▸ **Selected excerpt**
In the case of your 5.6v device, let's say it draws 1mA at 5.6v, and 11mA at 5.61v. The slope resistance is dV/dI = 10mV/10mA = 1 ohm.

When designing a circuit using a zener diode, ensure there is enough resistance in series with the diode so that over the whole range of operating conditions (and transient/fault conditions) the circuit will see, the zener diode is not presented with a continuous current of more than Is max.

In its typical shunt regulator voltage reference mode, a zener diode will be supplied with a current of nominally Iz (the current that the diode has been tested with) which tends to be in the 5mA to 10mA range. Its voltage drop is then its nominal zener voltage. Where low accuracy is adequate, this current is supplied through a large resistor connected to a much higher input voltage.

If the current varies, the zener voltage will vary, but not by much. The 'better' the zener, the lower the slope resistance. With our 1 ohm slope device above, a change between 5mA and 10mA would cause a change in zener voltage of 5mV.

Where higher stability is required, a common trick is to use the circuit's regulated output voltage to help define a constant current through the diode. This improves the effect of slope resistance by several orders of magnitude, rendering it a negligible error compared to the thermal variation of zener voltage. Depending on the specific part used for OA2, this circuit may or may not start up. It will for most types. If it doesn't, an additional biassing resistor or startup capacitor can be used to ensure it starts.

It's worth pointing out the single transistor 'amplified zener'. Q1 maintains 0.7v across R5, which acts as a constant current source for the zener, in this case 5mA. The tempco of Q1 VBE is nominally matched by the tempco of a 6.2v zener, so the overall combination has a reasonable tempco.

▸ **Task goal**
Use the excerpt on zener diodes to answer these questions briefly.
1. What slope resistance is worked out for the 5.6v device?
2. In what range does the nominal current Iz tend to be?
3. What voltage does Q1 maintain across R5?

▸ **Dataset section**
host and any competing phases, each relaxed within its symmetry and searched for lower magnetic states in small cells. Those phases were picked from lists of known and predicted crystals by earlier calculations and learned potentials' estimates, so one may have been missed. Unmeasured cells that seem to be only the host with a little of the guest weren't counted.", "The potentials depend on a compound of which our lists have no measured structure. If it isn't really so stable, the defect would usually cost less."], "on HSE06": ["Our DFT code then relaxed the perfect cell and two of the defect's structures in HSE06, on the same lattice. The perfect cell's atoms hardly moved. The valence-band top is the perfect cell's highest level, moved by HSE06's step from its k-point to the true top, and the gap of 2.6 eV is HSE06's by our DFT code.", "At each structure's end our DFT code searched for a lower electronic state, with the net spin free. The atoms were held in that search, so it can miss a state that is lower only once they have moved. For the states that count it found none more than 0.03 eV lower.", "With r²SCAN, VASP also relaxed the states that are stable or nearly so in a larger supercell, of 160 atoms whose images lie 14.4 Å apart, and corrected them likewise. That changed their energies by 0.00 eV at +3 and −0.05 eV at +2. HSE06 wasn't run in that cell, and its energies at those charges are given the same changes. Any other charge takes the change of the nearest one that was repeated without a trapped carrier. Where its own electron is spread and not trapped, that state takes the change of the one without it.", "As the Fermi level rises through the gap, the defect's charge seems to go from +3 to +2, then +1, then 0. (+3/+2) lies 2.41 eV above the valence-band top and 0.19 eV below the conduction-band bottom. (+2/+1) isn't settled: at a charge of +1, a further electron may well be held like the one before it, but this method can't show by how much. (+1/0) isn't settled: at a charge of +1, a further electron may well be held like the one before it, but this method can't show by how much. It isn't known whether the defect can turn negative.", "Counting from the valence-band top, the study from r²SCAN's energies, in the same gap, has (+3/+2) at 2.01 eV; (+2/+1) not settled; (+1/0) not settled. That study's energy at a charge of +2 isn't plain r²SCAN's, whose self-interaction tends to spread a carrier. The trapped electron's energy is taken from its orbital, as calculated in the same structure without that carrier. Not all of that study's levels are settled.", "At a charge of +3, it has 6 O at 1.86 to 2.10 Å, where In had 6 O at 2.14 to 2.23 Å. At a charge of +2, with one unpaired electron and 74% of the atoms' spin on one W, it has 6 O at 1.92 to 2.09 Å, where In had 6 O at 2.14 to 2.23 Å.", "The defect's own relaxation in HSE06 gained 0.03 eV at +3 and 0.01 eV at +2. With self-interaction taken out, the study in r²SCAN traps an electron 0.60 eV from the conduction-band bottom, at a charge of +2. Methods can differ by half an eV or more on such a carrier, even on one structure.", "At a charge of +2 the defect can capture a hole from the valence-band top, which frees 2.41 eV. The atoms then move, by 1.6 amu^½ Å in mass-weighted distance, and give 0.96 eV to phonons, so the emission peaks at 1.45 eV. Of that relaxation, 0.31 eV is the correction for the cell's size, mostly for the ions' polarisation beyond it. The motion and its forces are only those within the cell. By the forces that set off that motion, the phonons' mean energy is 74 meV, and so the Huang–Rhys factor is 13. That makes the band 0.63 eV wide at half its height in the cold, and 0.67 eV at 300 K. The two states' parabolas cross 0.54 eV up, which is the classical barrier to capture without light. Any error in HSE06's gap passes into these energies. Stiff modes rule the phonons' mean energy, so the Huang–Rhys factor is a lower bound. This isn't the light of a transition within W's own d or f shells, which wasn't calculated. This hybrid's light, as it's calculated here, wasn't checked against measurement.", "Where W has a partly filled d or f shell, its levels are less sure, since its starting structures and spins come from semilocal functionals, and a hybrid too can misplace such a shell.", "HSE06 often makes so wide a gap too narrow, by a few tenths of an eV or, in the widest, by over 2 eV, so levels may lie further from one edge or both than is given, and one just inside the true gap may be missed."], "on DD-RSH-CAM": ["Our DFT code then relaxed the perfect cell and two of the defect's structures in DD-RSH-CAM, on the same lattice. The perfect cell's atoms moved by up to 0.01 Å, which gained 0.03 eV, and the defect's structures were given the same moves beforehand. The valence-band top is the perfect cell's highest level, moved by DD-RSH-CAM's step from its k-point to the true top, and the gap of 3.7 eV is DD-RSH-CAM's by our DFT code. DD-RSH-CAM's share of exact exchange falls from 100% at short range to 23% at long range, which is the inverse of the crystal's electronic permittivity, and is half way between at 0.3 Å.", "At each structure's end our DFT code searched for a lower electronic state, with the net spin free. The atoms were held in that search, so it can miss a state that is lower only once they have moved. For the states that count it found none more than 0.03 eV lower.", "With r²SCAN, VASP also relaxed the states that are stable or nearly so in a larger supercell, of 160 atoms whose images lie 14.4 Å apart, and corrected them likewise. That changed their energies by 0.00 eV at +3 and −0.05 eV at +2. DD-RSH-CAM wasn't run in that cell, and its energies at those charges are given the same changes. Any other charge takes the change of the nearest one that was repeated without a trapped carrier. Where its own electron is spread and not trapped, that state takes the change of the one without it.", "As the Fermi level rises through the gap, the defect's charge seems to go from +3 to +2, then +1, then 0. (+3/+2) lies 3.14 eV above the valence-band top and 0.53 eV below the conduction-band bottom. (+2/+1) isn't settled: at a charge of +1, a further electron may well be held like the one before it, but this method can't show by how much. (+1/0) isn't settled: at a charge of +1, a further electron may well be held like the one before it, but this method can't show by how much. It isn't known whether the defect can turn negative.", "Counting from the valence-band top, the study from r²SCAN's energies, in HSE06's gap of 2.6 eV, has (+3/+2) at 2.01 eV; (+2/+1) not settled; (+1/0) not settled. That puts (+3/+2) 0.60 eV below HSE06's conduction-band bottom. That study's energy at a charge of +2 isn't plain r²SCAN's, whose self-interaction tends to spread a carrier. The trapped electron's energy is taken from its orbital, as calculated in the same structure without that carrier. Not all of that study's levels are settled.", "At a charge of +3, it has 6 O at 1.85 to 2.09 Å, where In had 6 O at 2.14 to 2.22 Å. At a charge of +2, with one unpaired electron and 77% of the atoms' spin on one W, it has 6 O at 1.91 to 2.08 Å, where In had 6 O at 2.14 to 2.22 Å.", "The defect's own relaxation in DD-RSH-CAM gained 0.09 eV at +3 and 0.02 eV at +2. With self-interaction taken out, the study in r²SCAN traps an electron 0.60 eV from the conduction-band bottom, at a charge of +2. Methods can differ by half an eV or more on such a carrier, even on one structure.", "At a charge of +2 the defect can capture a hole from the valence-band top, which frees 3.14 eV. The atoms then move, by 1.9 amu^½ Å in mass-weighted distance, and give 1.10 eV to phonons, so the emission peaks at 2.04 eV. Of that relaxation, 0.36 eV is the correction for the cell's size, mostly for the ions' polarisation beyond it. The motion and its forces are only those within the cell. By the forces that set off that motion, the phonons' mean energy is 76 meV, and so the Huang–Rhys factor is 14. That makes the band 0.68 eV wide at half its height in the cold, and 0.72 eV at 300 K. The two states' parabolas cross 0.94 eV up, which is the classical barrier to capture without light. Any error in DD-RSH-CAM's gap passes into these energies. Stiff modes rule the phonons' mean energy, so the Huang–Rhys factor is a lower bound. This isn't the light of a transition 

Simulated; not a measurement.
{"material": "amorphous Hf₅₇Al₃₈Ti₅ oxide", "family": "amorphous high-κ oxides", "design": {"base": "Hf", "second": "Al", "second_percent": 38, "third": "Ti", "third_percent": 5, "fourth": null, "fourth_percent": 0, "nitrogen": 0}, "nominal_atomic_percent": {"Al": 13.52, "Hf": 20.28, "O": 64.41, "Ti": 1.78}, "method": "One cell of this glass, which learned potentials quenched from the melt and DFT then relaxed. One cell's values scatter about the glass's. Springs kept the hot anions from pairing. So fast a quench leaves more disorder than a real glass has, and the composition may really crystallise or unmix. VASP then calculated the cells in r²SCAN+rVV10 at one k-point, without spin. A cell counts as relaxed if no force is over 0.15 eV/Å. A learned potential proposes how the ions follow a strain or a field, and directions in which it slides are pinned. That can leave one cell's modulus a fifth too high. The moduli are Voigt's averages, an upper bound. Neighbours are counted within 1.32 times the cation's usual distance to its three nearest anions, and their means are over the cations. The mean bond length averages each kind of bond's median. The formation energy is from the elements' crystals and molecules, whose runs had their own cutoff and k-meshes, with no correction. The electrons' responses are plain r²SCAN's. The spectrum is of independent electrons on a finer mesh, with the empty bands raised by HSE06's shift. Tauc's line is fitted where α is 30,000 to 200,000 per cm, and no gap is given where it ends well below the cells' lowest transitions. The index is at 633 nm, from ε∞ in a finite field, with that spectrum's dispersion.", "check_against_measurements": {"summary": "Against measurements on dense films and bulk glasses of oxides and oxynitrides, this method's mean error, and its root-mean-square error in a change, were: density 1% low and 5% (45 cases); Young's modulus 18% low and 21% (29 cases); index 1% high and 3% (34 cases); dielectric constant κ 3% low and 37% (76 cases); Tauc gap 13% low and 23% (31 cases, and 1 with no value). Over amorphous materials of all sorts, they were 1% high and 2% for 50 bond lengths, and 1% high and 13% for 53 coordination numbers. No formation energy or thermal conductivity was compared.", "properties": {"density": {"bar": "met", "least_change_taken_as_resolved": "12%"}, "Young's modulus": {"bar": "missed, with an error in a change of 21% (23% among films), against a bar of 11% and 64% for predicting no change", "least_change_taken_as_resolved": "26%"}, "refractive index": {"bar": "missed, with an error in a change of 4.1% among films, against a bar of 3.5% and 19% for predicting no change", "least_change_taken_as_resolved": "7%"}, "dielectric constant κ": {"bar": "missed, with an error in a change of 37% (45% among films), against a bar of 15% and 90% for predicting no change", "least_change_taken_as_resolved": "57%"}, "Tauc gap": {"bar": "missed, with an error in a change of 23%, against a bar of 9% and 39% for predicting no change", "least_change_taken_as_resolved": "26%"}, "mean bond length": {"bar": "missed, with an error in a change of 2.7% among films, against a bar of 2% and 22% for predicting no change", "least_change_taken_as_resolved": "4%"}, "mean coordination number": {"bar": "missed, with an error in a change of 13% (15% among films), against a bar of 10% and 69% for predicting no change", "least_change_taken_as_resolved": "17%"}}}, "atoms_in_the_cell": {"Al": 14, "Hf": 21, "O": 67, "Ti": 2}, "density_g_per_cm3": 7.227, "youngs_modulus_gpa": 150.16, "mean_coordination": 5.676, "mean_bond_length_angstrom": 2.009, "formation_energy_ev_per_atom": -3.521, "static_dielectric_constant": 14.271, "refractive_index": 1.973, "tauc_gap_ev": 4.505, "bulk_modulus_gpa": 115.32, "shear_modulus_gpa": 58.52, "electronic_dielectric_constant": 3.79, "hse06_gap_between_levels_at_gamma_ev": 4.326, "failures": [], "structure_from_the_learned_potential": {"cubic_cell_side_angstrom": 10.68, "positions_angstrom": {"Al": [[6.054, 3.035, 7.714], [4.278, 3.336, 10.237], [4.3, 2.91, 2.347], [4.185, 6.938, 4.151], [6.679, 1.584, 1.001], [2.109, 4.355, 3.559], [3.415, 7.123, 7.145], [4.283, 10.525, 3.19], [2.046, 4.425, 6.343], [4.457, 9.323, 9.428], [0.342, 6.962, 7.819], [8.931, 8.208, 4.239], [6.842, 0.136, 8.861], [4.445, 0.742, 6.666]], "Hf": [[10.616, 9.77, 6.828], [10.031, 2.943, 0.437], [6.03, 8.539, 6.585], [1.701, 5.287, 0.216], [8.995, 1.63, 7.188], [1.824, 0.98, 5.122], [7.28, 10.648, 4.52], [7.206, 4.456, 10.665], [1.703, 8.168, 2.062], [6.913, 6.033, 3.028], [8.167, 5.351, 6.075], [9.927, 9.887, 10.095], [8.095, 7.407, 8.756], [10.464, 4.305, 8.357], [10.236, 0.315, 2.441], [4.877, 4.291, 5.417], [2.428, 0.453, 0.925], [7.102, 9.166, 1.184], [0.999, 7.259, 5.022], [10.004, 5.977, 2.398], [1.57, 1.679, 8.642]], "O": [[0.665, 9.668, 1.191], [9.384, 6.057, 7.754], [5.028, 10.67, 8.343], [1.347, 0.908, 3.132], [5.041, 3.214, 3.845], [9.181, 3.699, 6.779], [3.771, 0.416, 4.804], [7.907, 7.732, 2.437], [7.57, 4.29, 4.26], [9.163, 4.49, 9.95], [4.411, 7.982, 8.265], [8.771, 10.413, 6.427], [5.919, 5.361, 1.338], [4.758, 2.531, 6.656], [2.912, 6.952, 0.994], [5.975, 9.968, 2.945], [6.966, 6.146, 9.701], [3.119, 9.615, 2.218], [3.354, 5.358, 4.35], [8.725, 10.486, 1.141], [4.306, 7.818, 5.73], [8.67, 0.23, 9.031], [1.519, 3.398, 7.601], [8.444, 8.424, 10.503], [0.738, 5.624, 6.378], [0.425, 1.193, 0.414], [10.096, 8.37, 8.519], [0.439, 6.845, 0.987], [1.177, 9.734, 5.254], [10.125, 2.301, 8.787], [6.369, 0.168, 10.674], [2.715, 0.918, 7.106], [9.093, 9.997, 3.756], [3.716, 5.005, 10.429], [6.522, 4.364, 6.7], [2.559, 7.699, 3.832], [3.944, 1.217, 2.108], [8.205, 1.791, 5.074], [3.512, 5.325, 6.876], [7.173, 6.921, 6.94], [1.037, 3.575, 10.024], [2.075, 3.237, 4.962], [1.018, 5.947, 9.093], [7.979, 2.533, 0.332], [5.896, 10.529, 5.963], [7.011, 1.544, 2.773], [1.748, 7.785, 7.018], [5.403, 8.337, 0.133], [9.972, 8.02, 5.826], [8.745, 6.358, 4.286], [9.643, 2.275, 2.524], [8.317, 4.933, 1.84], [6.964, 9.061, 8.331], [7.296, 8.636, 4.964], [0.661, 10.516, 8.685], [10.618, 7.892, 3.301], [3.109, 1.988, 10.067], [5.403, 2.89, 0.936], [5.748, 3.601, 9.298], [3.042, 9.922, 10.238], [2.833, 3.845, 2.057], [0.778, 5.517, 3.752], [5.046, 7.195, 2.581], [0.223, 1.192, 6.435], [0.272, 4.392, 1.542], [7.079, 1.677, 7.895], [5.766, 6.006, 4.686]], "Ti": [[4.71, 6.687, 0.768], [8.139, 2.738, 3.559]]}}, "structure_relaxed_by_dft": {"cubic_cell_side_angstrom": 10.675, "positions_angstrom": {"Al": [[6.051, 3.037, 7.7], [4.289, 3.323, 10.22], [4.298, 2.92, 2.339], [4.196, 6.937, 4.137], [6.684, 1.581, 1.008], [2.11, 4.364, 3.552], [3.409, 7.122, 7.141], [4.285, 10.524, 3.191], [2.018, 4.421, 6.345], [4.447, 9.315, 9.43], [0.334, 6.954, 7.811], [8.927, 8.202, 4.224], [6.837, 0.135, 8.854], [4.433, 0.734, 6.675]], "Hf": [[10.595, 9.754, 6.825], [10.024, 2.939, 0.435], [6.029, 8.52, 6.578], [1.716, 5.274, 0.215], [8.99, 1.63, 7.198], [1.824, 0.968, 5.135], [7.288, 10.641, 4.543], [7.204, 4.462, 10.671], [1.721, 8.169, 2.045], [6.914, 6.041, 3.03], [8.16, 5.352, 6.065], [9.925, 9.881, 10.091], [8.084, 7.405, 8.759], [10.449, 4.31, 8.356], [10.235, 0.305, 2.441], [4.851, 4.285, 5.414], [2.43, 0.467, 0.931], [7.101, 9.172, 1.193], [1.002, 7.268, 5.015], [10.005, 5.984, 2.388], [1.546, 1.682, 8.66]], "O": [[0.652, 9.665, 1.193], [9.366, 6.056, 7.758], [5.015, 10.67, 8.352], [1.344, 0.908, 3.136], [5.052, 3.221, 3.832], [9.162, 3.695, 6.791], [3.766, 0.419, 4.805], [7.928, 7.745, 2.444], [7.592, 4.292, 4.231], [9.154, 4.493, 9.947], [4.401, 7.978, 8.266], [8.744, 10.406, 6.418], [5.9, 5.335, 1.359], [4.744, 2.529, 6.654], [2.942, 6.933, 1.002], [5.978, 9.963, 2.946], [6.933, 6.165, 9.73], [3.116, 9.622, 2.223], [3.369, 5.358, 4.319], [8.721, 10.494, 1.139], [4.301, 7.805, 5.723], [8.664, 0.223, 9.018], [1.497, 3.386, 7.592], [8.441, 8.423, 10.5], [0.716, 5.626, 6.378], [0.442, 1.198, 0.408], [10.084, 8.362, 8.508], [0.466, 6.84, 0.977], [1.179, 9.714, 5.256], [10.117, 2.299, 8.801], [6.376, 0.172, 10.67], [2.703, 0.914, 7.113], [9.091, 9.993, 3.755], [3.721, 4.99, 10.402], [6.521, 4.352, 6.674], [2.565, 7.682, 3.812], [3.944, 1.226, 2.115], [8.208, 1.789, 5.083], [3.484, 5.329, 6.853], [7.167, 6.907, 6.945], [1.039, 3.567, 10.016], [2.088, 3.243, 4.963], [1.012, 5.942, 9.088], [7.976, 2.54, 0.344], [5.887, 10.516, 5.97], [7.014, 1.532, 2.782], [1.741, 7.78, 7.013], [5.406, 8.35, 0.135], [9.959, 8.014, 5.815], [8.753, 6.355, 4.277], [9.64, 2.27, 2.518], [8.309, 4.973, 1.81], [6.952, 9.055, 8.326], [7.298, 8.625, 4.961], [0.65, 10.508, 8.681], [10.624, 7.894, 3.293], [3.107, 1.986, 10.076], [5.405, 2.878, 0.929], [5.758, 3.606, 9.286], [3.027, 9.902, 10.246], [2.829, 3.857, 2.043], [0.779, 5.517, 3.752], [5.075, 7.203, 2.579], [0.211, 1.178, 6.437], [0.267, 4.396, 1.531], [7.065, 1.67, 7.884], [5.779, 5.995, 4.698]], "Ti": [[4.734, 6.677, 0.754], [8.146, 2.726, 3.564]]}}, "run_times": ["melt and quench on the learned potential PET-MAD-S 1.6 (with VASP's single points, to correct its pressure), 6 runs (101 to 104 atoms): 6,674 to 10,040 s each on 4 vCPUs (AMD EPYC).", "r²SCAN+rVV10 relaxation in VASP, 6 runs (101 to 104 atoms): 295 to 1,325 s each on 16 vCPUs (AMD EPYC).", "r²SCAN response to a field in VASP, 4 runs (101 to 104 atoms): 1,362 to 1,843 s each on 16 vCPUs (AMD EPYC).", "r²SCAN+rVV10 force constants in VASP, 4 runs (101 to 104 atoms): 742 to 1,242 s each on 16 vCPUs (AMD EPYC, Intel Xeon).", "r²SCAN+rVV10 elastic constants in VASP, 6 runs (101 to 104 atoms): 1,082 to 2,676 s each on 16 vCPUs (AMD EPYC, Intel Xeon).", "HSE06 levels in VASP, 4 runs (101 to 104 atoms): 173 to 279 s each on 16 vCPUs (AMD EPYC).", "r²SCAN optical spectrum in VASP, 4 runs (101 to 104 atoms): 708 to 908 s each on 16 vCPUs (AMD EPYC, Intel Xeon)."]}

▸ **The answer**
1. 1 ohm
2. 5mA to 10mA
3. 0.7v